All throughout reading this article I asked myself just how long a frog leg can be usable, considering nerves decompose quicky. It's answered towards the end with 44h, which is... a lot, and yet almost nothing for what you expect of a tool.


The tool is the pipe, wires, ... The frogs leg is not the tool, that's like fuel for a chain saw.


Yeah, if you couldn’t store chain saw fuel because it decomposed in 44h…


I don't know how difficult the process of skinning a frog leg is, but I imagine it's not too much effort to just keep some live frogs on hand and do that every two days.

Easier than refining petrol anyway.


My point was petrol can be stored. It doesn’t decompose like frog legs do. Yes I get both are consumed, but one is through the use of the tool and the other is just rotting meat. It’s a strange comparison.


Pre dinner snack you might eat two frogs with beers.

Mini frogs after clubbing probably half a dozen. These days you should be able to minuterize the tech a lot more.

They are not hard to get like rhino horn.

But a lot are frozen and come in from big (Vietnamese) farms these days.

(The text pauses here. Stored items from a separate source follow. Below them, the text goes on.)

| Compound | Functional | Remark | Density [g/cm³] |
|---|---|---|---|
| a-Si$_{0.63}$Sb$_{0.26}$Te$_{0.11}$ | ML-r2SCAN+rVV10 | a learned potential made the glass | 4.24 |
| a-Zr$_{0.56}$Si$_{0.14}$B$_{0.3}$ | ML-DFT (r2SCAN) | a learned potential made the glass | 5.79 |
| a-Zn$_{0.66}$Ga$_{0.22}$W$_{0.12}$O$_{1.35}$ | ML-r2SCAN+rVV10 | a learned potential made the glass | 5.79 |
| a-Ti$_{0.4}$Mo$_{0.18}$N$_{0.42}$ | ML-DFT (r2SCAN) | a learned potential made the glass | 5.93 |
| amorphous Si60P25Ti15 oxide | ML-r2SCAN+rVV10 | a learned potential made the glass | 2.44 |
| amorphous Hf56Y30Zr14 oxide | ML-r2SCAN+rVV10 | a learned potential made the glass | 7.69 |
| a-Al$_{0.66}$Ge$_{0.22}$P$_{0.07}$Si$_{0.05}$O$_{1.705}$ | ML-r2SCAN+rVV10 | a learned potential made the glass | 3.42 |
| a-La$_{0.53}$Mg$_{0.25}$Ti$_{0.15}$Y$_{0.07}$O$_{1.45}$ | ML-r2SCAN+rVV10 | a learned potential made the glass | 5.37 |
| a-ZrTiSiO$_{x}$N$_{y}$ (Zr:Ti:Si = 81:15:4, O:N = 50:50) | ML-r2SCAN+rVV10 | a learned potential made the glass | 5.35 |
| a-SiYO$_{x}$N$_{y}$ (Si:Y = 93:7, O:N = 33:67) | ML-r2SCAN+rVV10 | a learned potential made the glass | 3.07 |
| non-crystalline 57TeO₂-43HfO₂ (mol%) | ML-r2SCAN+rVV10 | a learned potential made the glass | 6.70 |
| a-Mg$_{0.72}$Sn$_{0.28}$O$_{1.28}$ | ML-r2SCAN+rVV10 | a learned potential made the glass | 4.42 |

Will thawed frozen legs work?



It's ammeter not ampmeter?


Correct: https://en.wikipedia.org/wiki/Ammeter Technically Am-meter is short for Ampere-meter. To me Ampmeter sounds like a much cleaner contraction, but it is what it is.


"Ampmeter" sounds like a unit of current per distance.


I wish there were numbers attached. I'm curious how sensitive it is.


56000x more sensitive then most sensitive condensing electrometer


Are there people who make this old science stuff for presentations? I'd love to see these things in action.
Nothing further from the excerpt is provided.